I reach up a wee bit higher, first with one hand, then the other, clinging to the round, gritty surface. My arms spread out and fingers grasp tight. Inch by inch I scale the rock until I reach a small scooped-out hollow carved by wind and rain. I wiggle into the little nook, then turn and peer carefully over the edge to see how high I have climbed. Cautiously I creep up a few more steps until I stand on top of a giant boulder. It is like a gray stone fortress, standing guard over the arroyo stretching beneath me.

My grandparents called this place Bear Gulch. Located in southern Colorado, this gully-ridden, jagged mountainside was dotted with straggly cedar trees that struggled to stay alive.  Covered with smooth rocks, sharp-edged rocks, little rocks and big rocks, it was a place where big black bears and little brown bears once roamed, built their homes, and hid their young.

From where I sat on the rock, I could see below, first curving south, then back west, the dusty, narrow road as it meandered up to where my grandparents’ home sat tucked against the mountainside. Weathered and gray-brown, the hewn stone house blended in with the rocky hillside as if it had rolled in on the same prehistoric tidal wave. Sometimes I wondered if Grandpa carved his house out of one of those boulders.

Grandpa was a round, not-too-tall man, always with a sweat-stained, gray felt hat snug on his head, his boots scuffed and run over at the heel. He raised goats, probably the only food-producing livestock that could survive on this barren hillside. North of my perch, I saw his goat pen, pebble-strewn with straggly wire and fence posts a bit out of line. There, two goats stood munching on prickly pear cactus and tough, stunted scrub cedar trees.

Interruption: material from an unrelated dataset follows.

At the ωB97M-V/SMD//B3LYP-D4 level, the first intermediate on the reaction path for Si–O cleavage by NH2O⁻(aq) in SiO2 modeled as the Si(OH)F2-OSiH3 cluster (3 further explicit waters, etchant at 1 mol/L, associative path; at this point: adduct) shows a Si-O Wiberg bond order (bond to the leaving group) of 0.68, an intrinsic atomic orbital charge on the central Si of 1.93 e and an intrinsic atomic orbital charge on the leaving O of -1.02 e. According to r2SCAN-D4//ωB97X-D3(BJ), the product complex for HCl + Si(OCH3)(OSiH3)3 → CH3OH + SiCl(OSiH3)3 in the gas phase (singlet; second reactant: a molecular model of a methoxy group; surface modeled: silica) (remark: not checked against measurements) has an enthalpy at 298 K relative to the separated reactants of -8.7 kJ/mol. According to r2SCAN, V_O near the SiO2/4H-SiC interface, polar (0001) and (000-1) faces (0.9 Å into the amorphous SiO2 from interface 1, the Si face, (0001), of 4H-SiC against SiO2, at a site bonded to 2 Si) (remark: one site in one model; a metastable level in HSE06; the same calculation in HSE06 missed its lab check) has a transition level above valence band of 4H-SiC (+2/+1) of 0.31 eV. According to optB88-vdW//rev-vdW-DF2, the reaction Ru(tmm)* + O* → Ru(CH2C(CH)CH2)* + OH* on Ru(10-15) (tmm: trimethylenemethane) (remark: the same calculation in rev-vdW-DF2 missed its lab check) has an activation barrier from the separately adsorbed reactants of 1.92 eV. At the HSE06 on r2SCAN geometries level, a Zn atom (neighbours O at 1.91, 1.94, 1.97 and 2.08 Å; nearest metal Zn at 2.92 Å; 3.63 Å from the defect) at interstitial H (charge 0; as H on metal; nearest metals Zn at 1.8 Å, Zn at 1.9 Å, Zn at 2.9 Å, Zn at 2.9 Å and Ga at 3.2 Å) in amorphous 1:1:4 indium-gallium-zinc oxide (remark: a learned potential made the glass; this form is never the stable one in HSE06) shows a net s spin on the atom (in its PAW sphere) of -0.001 electrons, a net p spin on the atom (in its PAW sphere) of 0.001 electrons and a net d spin on the atom (in its PAW sphere) of 0.006 electrons. According to r2SCAN-D4//ωB97X-D3(BJ), the NH2⁻ + MoF5 fragmentation channel in DEA to gaseous MoF5(NH2) (remark: not checked against measurements) has a thermochemical threshold energy at 0 K of 1.89 eV. According to r2SCAN, a free-standing 2.34 nm thick (110) film of Ta (Im-3m) (10 atomic layers, 300 K, current along [1-1-1], by projection on atomic spheres) has a share of the ballistic conductance (layer 1 from the top) of 10.4 %, a share of the ballistic conductance (layer 2 from the top) of 8.2 %, a share of the ballistic conductance (layer 3 from the top) of 10.2 %, a share of the ballistic conductance (layer 4 from the top) of 10.5 % and a share of the ballistic conductance (layer 5 from the top) of 10.6 %. According to RPBE ΔSCF on r2SCAN+rVV10 geometries, a Mg atom (bonded to 6 C, and to O and Ir of the surface) of intact adsorbed MgCp2 on O-covered Ir(111) (0.25 ML, fcc sites, 2×2) (coverage 0.98 per nm²) (remark: not checked against measurements; partly dissociated, with a bond stretched by over 18%) has a core-level Mg 2p3/2 binding-energy shift (relative to Mg bonded to 10 C in gaseous MgCp2, after adding the adsorbate-free surface's work function) of -0.37 eV. At the ωB97X-D3(BJ) level, gaseous RuH(OSiH3)(acac)2(CO) (acac: acetylacetonate) (remark: a species has a lower, rearranged form) shows a dipole moment of 1.74 D. According to r2SCAN+rVV10//rev-vdW-DF2, the dissociation of adsorbed Ti(C2H5)(CH3)Cl2 into adsorbed Ti(CH3)Cl2 and C2H5 on the Al-terminated Al3Ti(110) surface (remark: this method puts whole depositions too far uphill; may include the slab's own magnetism) has a reaction energy (each species adsorbed separately) of 0.23 eV. At the ωB97M-V/C-PCM//B3LYP-D4 level, the aqueous Ge–Si oxidation reaction between Cl2 and the GeH2(SiH3)–SiH3 molecular cluster model of SiGe (3 further explicit waters, etchant at 1 mol/L, one-step oxidation) (remark: this method missed its lab check; ωB97M-V's barriers for Ge and SiGe are far above those from measured etch rates) shows a Gibbs energy barrier at 25 °C (largest rise from the reactants or any minimum reached first) of 112.1 kJ/mol and a log10 of the Eyring rate per bond in s⁻¹ (25 °C, 1 mol/L of etchant) of -6.8. According to r2SCAN + spin-orbit coupling + Boltzmann transport with a constant mean free path, rhombohedral ScRh3Si7 (R-3c, #167) (r2SCAN structure) (remark: the same calculation in r2SCAN missed its lab check; the mean Hall coefficient's sign depends on the scattering that is assumed; so anisotropic that a polycrystal's value can lie far from the mean) has an ordinary weak-field Hall coefficient at 295 K (negative if electron-like) (field along a) of -18.4 ×10⁻¹⁰ m³/C, an ordinary weak-field Hall coefficient at 295 K (negative if electron-like) (field along c) of -22.0 ×10⁻¹⁰ m³/C and an ordinary weak-field Hall coefficient at 295 K (negative if electron-like) (averaged over directions) of -19.6 ×10⁻¹⁰ m³/C.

Grandma was a slow-moving, soft-voiced woman, her graying hair bundled back in a knot and an apron covering her dress. She raised children. Eight of them. Five boys and three girls that now all had families of their own. Every August the family pilgrimage to Bear Gulch brought aunts, uncles and cousins to Grandpa and Grandma’s home. At night, the living room floor of the old house became a nursery of angelic faces snuggled down in patchwork quilts.

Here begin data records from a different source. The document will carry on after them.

the eighth intermediate in the aqueous cleavage of the Si-O bond of Si(NH2)2(OH)-OSiH3 (a cluster model of silicon oxynitride) by water (helped by H3PO4), 3 further explicit waters, etchant at 1 mol/L, associative path; at this point: adduct / ωB97M-V/SMD//B3LYP-D4 / WBI of the Si–O bond to the leaving group: 0.38 / IAO net charge q(Si) of the central atom: 1.80 e / IAO charge q(O) of the leaving atom: -0.84 e
(101) surface of α-cristobalite SiO2 bearing 2.4 trimethylsiloxy and 2.4 OH groups per square nanometer, surface C atom (bonded to 3 H, and to C of the adsorbate; 1.4 Å below the adsorbate-free surface's top heavy atom) beside reacted HCOOH (turned into C2H5O2 (with CH3 from the slab, on Si)), surface coverage 0.61 nm⁻² / HSE06 ΔSCF on r2SCAN+rVV10 geometries (remark: its lab check passed, but had no case like this; one of several forms of this termination; other products may be lower) / carbon 1s ionisation energy referred to the adsorbate-free surface's vacuum level after calibration against a single measured line: 289.46 eV
perovskite (SrTiO3)_8 cell with 1 O missing and Zn occupying 1 of the Ti positions, stress-free P1 cell, most stable ordering found, pseudocubic frame with a ≤ b ≤ c, single-domain state at 0 K, strain held fixed / r2SCAN+rVV10 with PBEsol's Born charges and ε∞ (remark: this method missed its lab check; a very soft mode makes the permittivity uncertain along one axis; functionals disagree over twofold along one direction; the cell is polar, so this may be a frozen ferroelectric's response; its symmetry isn't settled; omits the quantum motion that keeps real SrTiO3 non-polar) / average static dielectric constant: 406 / zero-frequency relative permittivity along a: 186 / static dielectric constant along b: 198 / static relative permittivity along the c axis: 830
LuNiAl (P-62m), at the r2SCAN equilibrium geometry / r2SCAN + spin-orbit coupling + Boltzmann transport with a constant mean free path (remark: not checked against measurements) / transverse ordinary magnetoresistance Δρ/ρ0 (three-axis mean, B × mean free path = 100 T·nm): 2.4 % / transverse ordinary magnetoresistance Δρ/ρ0 (three-axis mean, B × mean free path = 1000 T·nm): 54 % / three-axis-averaged longitudinal orbital magnetoresistance at Bλ = 100 T·nm: 1.2 % / three-axis-averaged longitudinal orbital magnetoresistance at Bλ = 1000 T·nm: 25 %
a free-standing (100) film of 6 cation layers cut from θ (C2/m) Al2O3, indexed on a 11.8 × 2.9 × 5.6 Å cell, at +2% biaxial strain, bare / one-shot HSE06 on r2SCAN+rVV10 orbitals and geometries (remark: not checked against measurements; the k-mesh can miss a band edge) / ionization energy averaged over both surfaces: 7.87 eV / electron affinity averaged over both surfaces: 1.96 eV / calculated electronic band gap (counting any surface states): 5.91 eV
surface reaction SiCl3I* → SiCl2I* + Cl* on the Si-terminated MnP-type RhSi(011) surface (axes b < a < c) / harmonic transition-state theory on r2SCAN+rVV10//rev-vdW-DF2 (remark: the same calculation in rev-vdW-DF2 missed its lab check on barriers; further bonds break past the saddle) / 200 °C forward rate constant, log10(k/s⁻¹): 8.1 / 300 °C forward rate constant, log10(k/s⁻¹): 8.9 / 400 °C forward rate constant, log10(k/s⁻¹): 9.5 / log10 of the reverse rate coefficient in s⁻¹ per surface site at 300 °C, for unit coverages of the reacting species: -4.8 / log10 of the reactive sticking coefficient at 300 °C: -1.9
aqueous-phase [W(OH)3(H2O)3]+, distorted octahedral, triplet / B3LYP-D4/C-PCM with no outer waters / length of the O–H bond to the most positive H atom: 0.974 Å / vibrational zero-point energy: 299.5 kJ mol⁻¹ / CN(W): 6
wurtzite-type AlN with magnesium substituted on 25% and tantalum on 12.5% of the cation sites, (0001) film, in-plane biaxial strain -2%, a single quasi-random Al30Mg12Ta6N48 configuration / HSE06 on r2SCAN+rVV10 geometries (remark: this method missed its lab check) / calculated electronic band gap (counting any defect levels): 2.65 eV
aqueous [Ru(C5H10NO2S)(H2O)3]²⁺, octahedral, doublet, ligand bound by 1 amine N, 1 carboxyl O and 1 thioether S; ligand, in any protonation state: L-methioninate / B3LYP-D4/C-PCM with no outer waters / bond distance between the ruthenium centre and the carboxyl O donor atom: 1.974 Å / bond distance between the ruthenium centre and the ligand's amine N atom: 2.074 Å / bond length from Ru to the ligand's thioether S: 2.332 Å / shortest Ru–O(water) distance: 2.076 Å / Ru–H2O bond length (max): 2.144 Å
low-density amorphous structure of InGaZnO4 at 4.75 grams per cubic centimetre, O atom (neighbours Ga at 1.83 Å (which has 4 O), Zn at 1.90 Å (4 O), Ga at 1.96 Å (3 O); 2.8 Å from the defect) at interstitial H (charge -1; as H on metal; nearest metals Ga at 1.5 Å, Ga at 3.6 Å, Ga at 3.6 Å and Zn at 3.9 Å) / HSE06 on r2SCAN geometries (remark: such values missed their lab check; a learned potential made the glass; usually not the lowest form at this charge) / ¹⁷O C_Q: 5.93 MHz / asymmetry parameter of the nuclear quadrupole interaction: 0.46
amorphous In-Zn-O with In:Zn = 1:5, In atom (bonded to 5 O; 2.84 Å from the defect) at interstitial H (charge -1; as H on metal; nearest metals Zn at 1.6 Å, Zn at 1.7 Å, Zn at 2.7 Å, Zn at 2.8 Å and In at 2.8 Å) / HSE06 on r2SCAN geometries (remark: such values missed their lab check, which had only other elements; a learned potential made the glass; usually not the lowest form at this charge) / C_Q (e²qQ/h) of ¹¹⁵In: -121 MHz
CH3CHCH2(ads) → CH3CHCH(ads) + H(ads) on HfN(100) with mixed Hf/N termination / optB88-vdW//rev-vdW-DF2 (remark: not checked against measurements; the program warned about an electronic state) / reaction energy for separately adsorbed reactants and products: 0.11 eV
pseudomorphic Re on Nb(100) / RPBE (remark: the same calculation in r2SCAN+rVV10 missed its lab check on wetting) / ΔE per atom for adding monolayer 1 from unstrained bulk metal (< 0 for wetting): 0.40 eV / layer 2 addition energy per atom, relative to the equilibrium bulk metal: 0.32 eV / layer 3 addition energy per atom, relative to the equilibrium bulk metal: 0.17 eV / surface energy change Δγ at 1 ML, with the film metal referenced to its bulk: 0.58 J m-2 / per-atom atomization energy of the first adsorbed monolayer, to free atoms and the bare substrate: 6.64 eV / energy cost per atom of placing the first monolayer in the second layer, with the substrate's top layer above it: -0.72 eV
an adatom of Sn on free-standing monolayer GaS / rev-vdW-DF2 (remark: such values missed their lab check) / (2+/1+) double donor level above the valence band: 0.05 eV / (2+/1+) double donor level below the conduction band: 2.38 eV / (+2/+1) charge transition level relative to the vacuum level: -6.40 eV / (1+/0) donor level above the valence band: 1.46 eV / (1+/0) donor level below the conduction band: 0.96 eV / (+1/0) charge transition level relative to the vacuum level: -4.98 eV
surface-hydroxylated m-HfO2(-111) (2.3 OH_t and 2.3 OH_br per nm²), N atom (in C4H12NSi; bonded to 2 C and Si, and to Hf of the surface) of the adsorbed product of the step O-H* + SiMe2(NMe2)2 → O-SiMe2(NMe2)* + HNMe2, surface coverage 0.76 nm⁻² / PBEsol ΔSCF on r2SCAN+rVV10 geometries (remark: not checked against measurements; the product may have lower forms) / nitrogen 1s core-level shift (CLS) vs. the N atom with 2 C and one Si as nearest neighbours in the free SiMe2(NMe2)2 molecule: 0.29 eV
CCCHO_ads on molybdenum (321) / optB88-vdW//rev-vdW-DF2 (remark: the same calculation in rev-vdW-DF2 missed its lab check) / formation energy relative to CH4(g), H2O(g) and H2(g): 1.97 eV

Grandma cooked breakfast for all those hungry kinfolk on a big, black wood-burning stove. Even today, sixty-some years later, I hear the “perk-burble-perk” of the coffee. My mouth waters as I smell salty, home-cured bacon and hot pancakes. That was Grandma’s specialty – pancakes. Yellow batter sizzling and spitting as she poured it on the smoky cast-iron griddle. I stood on a scarred wooden stool to watch the pancakes bubble and Grandma flip them over. She scooped up those two crusty brown circles and slid them onto my plate with a mound of golden butter churned by either she or one of my aunts. She slathered the pancake with homemade syrup and with her spatula, pointed me to the planked wooden table – the table where my father and his four brothers once waited for their pancakes and while waiting, scratched their names with their pocketknives.

Up the hillside to the south stood the weathered roof of old Rockvale School, a one-room building where three of my uncles once hunkered over pine desks, pencils in hand, trying to learn readin’ and writin’ and ‘rithmetic. Most of the shingles had blown off the roof and down into the valley. Weather or destruction-bound people long ago shattered the windowpanes. Dirt, rainwater and snow stained and streaked the panes that were still there. Not that I could see all that from here. I only knew about it because my uncles had once taken me there.

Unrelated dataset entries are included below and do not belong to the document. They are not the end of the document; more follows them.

Calculated properties

β-lithium iron phosphate, point defect Ga_{Fe}, 1 in 4
functional: rMS-RPBEl
net spin magnetic moment per cell: 11 μB
maximum atom-resolved spin moment: 3.512 μB

alpha-quartz silica, point defect Bi_{Si}, 1 in 9
functional: r2SCAN
substitution energy: 7.81 eV

MgPd3O6 (space group Cmmm), neutral Mg vacancy, 40-atom cell, from the pure elements
functional: MACE-MPA-0 (machine-learned potential)
formation enthalpy: 7.10 eV

IrPd7 (space group Fm-3m), neutral Ir vacancy, 32-atom cell, Ir-rich
functional: r²SCAN+SOC
formation enthalpy: 1.05 eV

Al1 Cu2 In1 S2 Se2 (space group C2)
functional: HSE06
calculated smallest valence-to-conduction band gap at the same k-point: 1.787 eV

Mg2LaNbN4 (space group Pmn21), Se substituting for N (site 3 of 3), 1 in 16
functional: DD-RSH-CAM
calculated widest DOS gap near the Fermi level E_F: 1.732 eV
calculated HOMO-LUMO energy gap ΔE_HL: 1.342 eV
net spin magnetic moment per cell: 1 μB
maximum atom-resolved spin moment: 0.267 μB

PbS (space group P21/m), (010) surface, 8.0 Å film
functional: WC
E_vac − E_VBM: 4.66 eV
measured: PbS (Fm-3m): ionisation energy = 5 eV (photoemission threshold)

(11-20) Cu2 Sn1 Sr1 surface (space group R-3m), 8.9 Å film
functional: r2SCAN
WF: 3.67 eV

Co7 Pt1 (space group Fm-3m)
functional: r2SCAN
net magnetization: 1.71 μB per atom

Hf2 Pd1 Pt3 (space group P4mm)
functional: r2SCAN
E_f: -1.06 eV/atom

(11-20) Cr1 N2 W1 surface (space group R3m), 4.3 Å film
functional: vdW-DF-cx
remark: not the ground state
WF: 4.12 eV

K5 Li3 O4 (space group P-43m)
functional: r2SCAN
CBM effective mass: 0.46 mₑ

RaThN2 (space group P63/mmc)
functional: DD-RSH-CAM
calculated widest DOS gap near the Fermi level E_F: 1.337 eV
calculated HOMO-LUMO energy gap ΔE_HL: 1.337 eV

Ge6 Hf4 Ru7 (space group Im-3m), point defect Ru_{Hf}⁰, 34-atom cell
functional: PBEsol
electronic density of states near the Fermi level (within about 0.4 eV): 0.688 states/eV per atom

Ag5 Cu4 (space group I4/mmm)
functional: r²SCAN+SOC
remark: doubtful: it includes the strain energy of another functional's geometry
E_f: 0.05 eV/atom

B1 I12 Zr6 (space group R-3), point defect B_{i}⁰, 38-atom cell, from the pure elements
functional: r²SCAN+SOC
remark: doubtful: it includes the strain energy of another functional's geometry
formation enthalpy: 1.09 eV

V2 W7 (space group P-3m1)
functional: r2SCAN
lattice parameter a: 4.417 angstrom
unit-cell edge length c: 8.145 angstrom
crystallographic density D_x: 16.76 g/cm^3
mean nearest-neighbour (NN) spacing: 2.703 angstrom
minimum distance between any two atoms: 2.703 angstrom

(110) Ru4 Ta1 Ti3 surface (space group P4/mmm), 8.7 Å film
functional: r2SCAN
electronic density of states near the Fermi level (within about 0.2 eV): 0.647 states/eV per atom

CdO (cadmium oxide) (space group I4/mcm), point defect N_{O}, 1 in 16
functional: TM
remark: doubtful: it includes the strain energy of another functional's geometry
substitution energy: 4.54 eV

(11-20) Au2 Mg1 Y1 Zn2 surface (space group P-3m1), 6.7 Å film
functional: HSEsol
electronic density of states near the Fermi level (within about 0.2 eV): 0.542 states/eV per atom

Cd3 Se2 Te1 (space group I-4m2)
functional: Stillinger-Weber (force field)
elastic constant C44: 30.70 GPa
Poisson's ratio (Hill): 0.274
longitudinal wave velocity of the polycrystalline aggregate: 3.792 km/s
polycrystalline transverse sound velocity: 2.115 km/s
Debye temperature derived from elastic moduli: 226.4 K

Pd6 Sn1 Te2 (space group P31m), point defect Cl_{Te}, 1 in 12
functional: PBEsol
substitution energy: 0.77 eV

Au1 In1 (space group P6_3/mmc)
functional: r²SCAN+SOC
remark: doubtful: it includes the strain energy of another functional's geometry
E_f: -0.29 eV/atom
measured: Au1 In1 (phase not stated): formation enthalpy = -10.8 kcal/mol (298.15 K)

SnAsTe3, sheet
functional: PBEsol
electronic density of states near the Fermi level (within about 0.4 eV): 0.433 states/eV per atom

(11-20) I1 K1 O6 Pt1 surface (space group P312), 5.2 Å film
functional: HSE06
E_vac − E_VBM: 7.15 eV

(10-11) Ir4 Ru1 surface (space group R-3m), 7.0 Å film
functional: HSE06
WF: 5.20 eV

Ga3 Mn2 (space group P4/m), point defect Pb_{Ga} (next to 8 Ga and 4 Mn), 1 in 18
functional: r2SCAN
substitution energy: 1.91 eV

(010) C1 Ge1 Si1 Sn1 surface (space group Pmm2), 9.4 Å film
functional: HSE06
calculated band-gap energy: 0.00 eV

(010) Ir1 Rh1 W1 surface (space group P2_1/m), 8.7 Å film
functional: r2SCAN
WF: 5.12 eV

Y5SbSe4 (space group C2/m), Br substituting for Se (site 2 of 2), 1 in 20
functional: PBEsol
remark: doubtful
substitution energy: 1.47 eV

Br1 I2 Nb1 O1 (space group C2), point defect V_{O}⁰, 30-atom cell, from the pure elements
functional: optPBE-vdW
remark: doubtful: it includes the strain energy of another functional's geometry
formation enthalpy: 5.14 eV

(010) Pt2 Ta1 surface (space group Immm), 9.8 Å film
functional: r²SCAN+SOC
WF: 4.79 eV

To the south was the rugged valley that gave Bear Gulch its name. Not much of anything green grew in that valley. Mottled, dull, gray-white mountain ridges, razor-edged, rose up abruptly from the dusty ravine. I saw those spines clearly in that mid-afternoon Colorado sun. And caves. I never saw the caves, but Grandpa told me about them. He described the craggy gray hillside he lay upon as he watched the bear cubs tumble and play just outside dark, cavernous openings.

From my lookout on the boulder, I saw humps of pale, dry, powdery clay on the floor of the ravine. Men once dug in that clay hoping to find a few pieces of coal to warm their homes. “Not an easy place to live, this gulch,” Grandma said many times.

For me, this was a magic place. In the daytime, my cousins and I ran as wild as Grandpa’s goats. We climbed up the mountain and wandered down toward the gullies.

“Don’t go down in that ravine,” some mother or aunt would call out. “You’ll fall in the underground river.” An underground river! How deliciously shivery! We were not sure where the river was, but we could hear the faint rumble of water – couldn’t we? It never occurred to us that if it was underground, how could we fall in?

Today my grandparents are gone, the house no longer stands, and somehow, the rock has shrunk. But my sixty-year-old heart remembers Bear Gulch and the enormous stone sentinel that stood strong and proud over a castle filled with love, that protected my grandparents’ home, kept it safe and gave me a rocky wonderland for my rambling feet.

 

Many years ago, before Taos Highway was “Old” Taos Highway, E.J. popped over the hill north of Santa Fe and fell in love with the panorama before her – flat roofed, mud huts along with bristly pine trees and yellow chamisa bushes growing out of the rocky hillside. She has a home in Oklahoma, but prefers to write memoirs and historical fiction in her own little mud hut located half way up Old Taos Highway.

3 Comments

  1. Diane Diane

    Loved the story!

  2. Sabrina Nelson Sabrina Nelson

    I loved it too! like the hear about things in fremont county!

  3. JoAnn JoAnn

    This was great ! I was mesmerized and seeing Bear Gulch through her words as if I was actually there in her place .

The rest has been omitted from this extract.